Emily Harris, All Things Considered, October 11, 2007
Simmering conflicts about immigration, integration and Islam in Europe have flared into an unrestrained national debate about whether a big, new mosque should be built in Cologne, Germany. But another large, new mosque an hour’s drive away faces little opposition.
Zuelfiye Kaykin is head of a Turkish community center that is getting a new home in the mosque under construction in Duisburg, a former coal-mining city near the Dutch border. Kaykin says there was no divisive debate there because German politicians, church and community leaders were invited to advise the project early on.

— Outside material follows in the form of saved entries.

First-principles data

Experimentally, AgF (Fm-3m) has a volume of 14.89 Å³/atom (diffraction). PBEsol gives NaCl-type AgF a volume per atom of 15 Å^3/atom.
rigid-ion Morse (force field) predicts that cubic BaO3Ti (Pm-3m, no. 221) (+1% [110] uniaxial strain, lateral dimensions fixed) has a strain energy per atom of 1.209 meV atom⁻¹ and a uniaxial stress (tension positive) of 2.987 GPa.
PBEsol gives KBiTi2O6 (I-42m) (remark: doubtful) a m_h* (harmonic average over directions) of 1.426 m_e.
PBE predicts that HfTi2VSi4 (Pmmm) has a lowest zone-centre optic mode frequency (negative when imaginary) of -34.59 1/cm.
As measured, NbO2 (tetragonal, I41/a) has a Poisson's ratio of 0.319 (296 K, Hill average from single-crystal constants, ultrasonic pulse), a longitudinal speed of sound of 7.832 km/s (296 K, Hill average from single-crystal constants, ultrasonic pulse), a transverse speed of sound of 4.069 km/s (298 K, Hill average from single-crystal constants, ultrasonic pulse) and a Debye temperature of 597.1 K (298 K, from elastic constants, Hill average from single-crystal constants, ultrasonic pulse). PBEsol predicts that rutile NbO2 (P4_2/mnm, no. 136) has a single-crystal elastic constant C33 of 353.1 GPa, a single-crystal elastic constant C44 of 92.31 GPa, an isotropic Poisson ratio (VRH) of 0.330, a polycrystalline longitudinal sound velocity of 8.040 km s⁻¹, a S-wave velocity of the polycrystalline material of 4.049 km s⁻¹ and a Debye temperature Θ_D from the average sound velocity of 596.5 K.
WC predicts that ScInAl2O6 (R3) (-4.5% uniaxial strain along [0001], other dimensions held) has an average electron effective mass of 0.41 m_e.
PBEsol gives CaO6PbZr2 (P4/mmm, no. 123) (remark: doubtful) a m_h* (harmonic average over directions) of 1.547 m_e.
r²SCAN gives CTiW (Pna2_1, no. 33) (lattice fixed to that of WMoC) a DOS near E_F (about ±0.4 eV) of 0.391 states/eV per atom.
MACE-MPA-0+D3(BJ) (machine-learned potential) gives Al2BGaN4 (P-6m2, no. 187) (remark: doubtful: it relaxed to a cell whose proportions differ from the given one's by over 8%) a single-crystal elastic constant C44 of 19.13 GPa and an isotropic Poisson ratio (VRH) of 0.374.
PBE0@PBE predicts that a nanosheet of OPb (uniaxially strained by +0.5% along a shortest lattice vector) has a calculated E_gap of 4.5 eV.
MACE-MPA-0+D3(BJ) (machine-learned potential) predicts that CuSiO3 (Ibam) has a formation energy of -2.0 eV per atom.
r²SCAN gives L12 LuAl3 (Pm-3m) (+1% biaxial strain in the (001) plane) a volume per atom of 18 Å^3/atom.
PBE predicts that KMn2O6Y (P-6m2, no. 187) has a lattice parameter along the a axis of 5.338 Å, a c-axis lattice parameter of 4.843 Å, a mass density of 4.639 g/cm3 and an average nearest-neighbor distance ⟨d_NN⟩ of 2.058 Å.
PBE+D3 predicts that Ga6SSe5 (Cm, no. 8) (remark: doubtful: it includes the strain energy of another functional's geometry) has a formation energy of -0.6 eV per atom.
PBE gives As2Ba2Mn3O2 (I4/mmm, no. 139) (remark: not the ground state) a DOS spin polarization near E_F of -28.95 % and a largest local spin magnetic moment μ_spin of 3.386 μ_B.
WC gives TiNb2TaC4 (P2/m) (+4.5% uniaxial strain along [100]) a DOS near E_F (about ±0.2 eV) of 0.356 states/eV per atom.
SevenNet-l3i5 (machine-learned potential) predicts that BiGe2SbSe5 (R3m, no. 160) (remark: doubtful: it includes the strain energy of another functional's geometry) has a formation energy of -0.3 eV per atom.
PBEsol predicts that TaV3O8 (Cmmm) (-1.6% biaxial strain in the (100) plane) has a volume per atom of 10 Å^3/atom.
In experiments on unstrained BN (F-43m), the volume is 5.91 Å³/atom (diffraction). rVV10 predicts that BN (Fmm2, no. 42) (-1.2% axial strain in the [100] direction) has a volume per atom of 9 Å^3/atom.
PBE gives La2ScAlO6 (I4/m) a m_h* (harmonic average over directions) of 1.070 m_e.
PBEsol gives AgNaO (I4/mmm, no. 139) an average electron effective mass of 0.52 m_e.
PBE0@PBE predicts that a nanosheet of As2Bi2S3SeTe2 (lattice fixed to that of Bi2Sb2SeTe2S3) has a calculated E_gap of 1.6 eV.
Experiment gives unstrained AsGa (F-43m) a volume of 22.59 Å³/atom (diffraction). PBEsol+D3 gives wurtzite AsGa (+1% (10-10) biaxial strain) a volume per atom of 23 Å^3/atom.
PET-MAD-S 1.6 (machine-learned potential) gives N2NbZr (Fd-3m, no. 227) a B_0 of 230 GPa.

She circulates with friendly grace and a watchful eye through a party breaking the daily fast of the Muslim holy month of Ramadan. Germans and Turks share round tables in a large, white tent across the street from the mosque. Born and raised in Duisburg, Kaykin speaks perfect German. She is proud that banners advertising Mercedes and a national bank hang on either side of a small stage. It’s the first time the local branches of such big German companies have sponsored a Ramadan event there.
No Divisive Debate, But Flashes of Discontent
The new mosque in Duisburg will be one of the biggest in Germany. Its walls are up, but the main prayer room is still full of scaffolding.
Sabrina Vorberg, a non-Muslim interning with the mosque organization, points out extra-large windows — a detail intended to promote transparency. The idea was suggested by a local Catholic priest. The community center has a separate entrance from the prayer areas, designed to make non-Muslims feel more comfortable coming in.
But her husband, Thomas Vorberg, volunteers that some of his relatives who live nearby don’t like it.
“They are not so happy about this building,” he says. “Now they … must accept that these Turkish ones will be neighbors for many years.”
An Hour Away, Strong Resistance to Mosque
The sparks of discontent in Duisburg have burst into full flame in nearby Cologne, where another large mosque is planned.
“It’s not a sign of the will to integrate but a wrong signal. It is a conquest on foreign territory; it’s a declaration of war,” says Ralph Giordano, a highly respected Jewish writer in Germany.
“Apart from individual exceptions, integration is not possible. This is because here we have a clash of two cultures. Islam is simply not compatible with our Judeo-Christian history,” he says.
City’s Culture Plays Role in Discontent
Still, Schneider supports the mosque on the principle of religious freedom. He says opposition flared in part because of the history and culture of Cologne. Indeed, the small right-wing political party fanning the flames is called Pro-Cologne.
“For us, Cologne is still a German city, even if that’s hard to see in some areas. We want to preserve the German character, the Christian-occidental character of this town,” says Markus Wiener, the group’s deputy president.
The symbol of Cologne is its Gothic cathedral with its massive organ and towering spires. Those spires are three times the height of the mosque’s planned minarets, which would be more than a mile away. Still, the minarets bother Winrich Granitzka of Germany’s main conservative party.
“The bigger the mosques become, and the more monumental they appear, the more people fear our culture is being pushed back and another culture is getting more and more powerful,” Granitzka said.
Mosque Finds Supporters Despite Debate
Some observers say the controversy in Cologne, compared with the lack of one in Duisburg, is in part simply because of the different personalities involved in the different towns. There are mosque supporters in Cologne, to be sure.